— Task to carry out —
According to the author's note about the cursed chapter, what role did the writer have in the wedding?

So this chapter is cursed. Let’s talk about that first.
You probably noticed that my writing output has been in the gutter this year. I have not written half as much as I should have. There are two main reasons why. The first is that I finally decided to get off my ass and have a more enriching personal life. This means a lot more of my evenings and weekends have been spent exploring other hobbies or taking weekend trips. I don’t regret any of those, and they have really improved my life overall (but I do write more when I am a sad little shut-in).
The second, more pressing reason was that there was a very important wedding I was the maid of honor for. That means I have spent a lot of my free time this year planning a bachelorette, a bridal shower, and helping with general wedding prep. I honestly was not nearly as busy as an expert maid of honor would have been, but all of this took up so much of my brain space that I was having trouble being creative. Multiple times, I would go to a coffee shop with plans to write, only to spend the entire time stressing about buying a new dress or researching hotels.
I did not realize how stressed I was about this whole thing until literally this week. The wedding is over now, and I am already biting huge chunks into the upcoming chapter. I just have so much more brain space to write. I feel free.
All that’s to say that this chapter was primarily written the month leading up to the wedding, and my head was Not There. I was struggling to figure the chapter out, and that struggle is reflected in the quality of the prose. For that, I apologize, as inevitable as it was.
I won’t make any major revision to this chapter, but I have plans to redo my proof-reading. There is an egregious number of typos in this chapter, more than I consider acceptable for a one person team of me.
(That being said, my typos have gotten worse this past year; ever since AI was integrated into Grammarly and Google Docs, both have been godawful for helping me fix errors. I appreciate how lenient you all have been with my most blatant mistakes.)

— Stored data —
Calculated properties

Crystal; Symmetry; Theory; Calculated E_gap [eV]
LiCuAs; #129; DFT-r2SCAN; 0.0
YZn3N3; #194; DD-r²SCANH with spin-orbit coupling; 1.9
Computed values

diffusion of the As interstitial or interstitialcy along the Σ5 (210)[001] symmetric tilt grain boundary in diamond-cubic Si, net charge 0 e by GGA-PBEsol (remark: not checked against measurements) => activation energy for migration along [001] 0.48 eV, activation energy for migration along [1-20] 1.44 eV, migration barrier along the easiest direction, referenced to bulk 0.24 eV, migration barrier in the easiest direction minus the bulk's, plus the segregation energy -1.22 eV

...

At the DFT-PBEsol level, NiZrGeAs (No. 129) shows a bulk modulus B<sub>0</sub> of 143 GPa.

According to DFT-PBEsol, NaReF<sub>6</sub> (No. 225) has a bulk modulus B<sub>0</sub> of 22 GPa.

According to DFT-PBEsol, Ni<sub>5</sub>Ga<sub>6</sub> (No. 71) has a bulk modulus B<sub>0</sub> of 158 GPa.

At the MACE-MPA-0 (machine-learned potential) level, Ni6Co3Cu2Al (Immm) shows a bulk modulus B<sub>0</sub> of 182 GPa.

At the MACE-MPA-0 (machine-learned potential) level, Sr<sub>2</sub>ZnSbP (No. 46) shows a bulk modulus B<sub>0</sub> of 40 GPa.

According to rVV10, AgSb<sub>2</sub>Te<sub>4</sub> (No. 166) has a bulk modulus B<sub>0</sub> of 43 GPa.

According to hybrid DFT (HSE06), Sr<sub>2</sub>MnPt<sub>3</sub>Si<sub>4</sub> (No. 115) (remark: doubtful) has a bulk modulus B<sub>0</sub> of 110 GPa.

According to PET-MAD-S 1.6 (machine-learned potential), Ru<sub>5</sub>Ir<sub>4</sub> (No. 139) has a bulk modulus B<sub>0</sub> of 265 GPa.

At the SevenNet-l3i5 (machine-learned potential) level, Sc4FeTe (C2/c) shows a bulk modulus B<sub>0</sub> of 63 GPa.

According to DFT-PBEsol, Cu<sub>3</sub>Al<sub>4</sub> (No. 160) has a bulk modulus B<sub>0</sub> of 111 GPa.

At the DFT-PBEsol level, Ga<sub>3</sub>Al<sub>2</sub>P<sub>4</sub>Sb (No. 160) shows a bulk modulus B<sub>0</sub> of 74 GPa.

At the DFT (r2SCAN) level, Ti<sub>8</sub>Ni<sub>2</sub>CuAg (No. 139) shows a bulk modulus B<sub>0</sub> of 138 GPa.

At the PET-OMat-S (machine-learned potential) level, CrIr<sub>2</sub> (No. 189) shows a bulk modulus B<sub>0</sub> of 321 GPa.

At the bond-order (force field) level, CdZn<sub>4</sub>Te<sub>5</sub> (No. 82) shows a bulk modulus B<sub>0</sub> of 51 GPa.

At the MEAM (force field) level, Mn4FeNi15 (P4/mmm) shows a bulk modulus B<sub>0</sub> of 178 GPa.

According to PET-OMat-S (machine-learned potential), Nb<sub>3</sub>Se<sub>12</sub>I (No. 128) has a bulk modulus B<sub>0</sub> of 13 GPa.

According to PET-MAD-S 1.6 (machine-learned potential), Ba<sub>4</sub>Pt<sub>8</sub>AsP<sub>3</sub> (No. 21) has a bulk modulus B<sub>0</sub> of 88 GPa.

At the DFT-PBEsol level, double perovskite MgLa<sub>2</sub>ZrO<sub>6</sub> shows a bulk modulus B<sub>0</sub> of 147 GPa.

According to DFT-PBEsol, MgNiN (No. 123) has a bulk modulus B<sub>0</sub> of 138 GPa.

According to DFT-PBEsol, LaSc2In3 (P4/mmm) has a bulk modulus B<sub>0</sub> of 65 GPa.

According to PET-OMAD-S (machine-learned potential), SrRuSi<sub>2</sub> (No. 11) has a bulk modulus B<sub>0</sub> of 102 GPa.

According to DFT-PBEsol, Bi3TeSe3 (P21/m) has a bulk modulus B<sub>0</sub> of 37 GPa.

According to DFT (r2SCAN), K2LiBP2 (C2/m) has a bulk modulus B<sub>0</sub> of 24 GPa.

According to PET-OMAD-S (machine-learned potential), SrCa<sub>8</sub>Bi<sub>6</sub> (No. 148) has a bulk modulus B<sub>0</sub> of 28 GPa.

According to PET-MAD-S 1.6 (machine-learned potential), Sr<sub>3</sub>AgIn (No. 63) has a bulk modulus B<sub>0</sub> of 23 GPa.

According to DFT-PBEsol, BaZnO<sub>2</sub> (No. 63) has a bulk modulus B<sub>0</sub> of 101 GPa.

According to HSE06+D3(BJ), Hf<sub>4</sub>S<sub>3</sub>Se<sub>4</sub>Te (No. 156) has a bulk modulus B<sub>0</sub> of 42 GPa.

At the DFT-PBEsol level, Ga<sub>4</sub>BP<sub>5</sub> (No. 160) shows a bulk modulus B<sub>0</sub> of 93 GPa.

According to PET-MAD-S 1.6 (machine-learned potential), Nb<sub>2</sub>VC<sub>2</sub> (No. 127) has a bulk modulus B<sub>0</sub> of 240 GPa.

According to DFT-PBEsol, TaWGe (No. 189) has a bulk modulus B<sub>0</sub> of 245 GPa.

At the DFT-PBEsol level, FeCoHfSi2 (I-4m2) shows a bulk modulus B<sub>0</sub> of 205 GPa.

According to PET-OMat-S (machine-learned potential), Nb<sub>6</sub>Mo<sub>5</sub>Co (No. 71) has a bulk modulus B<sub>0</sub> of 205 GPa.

— Task output —
Maid of honor.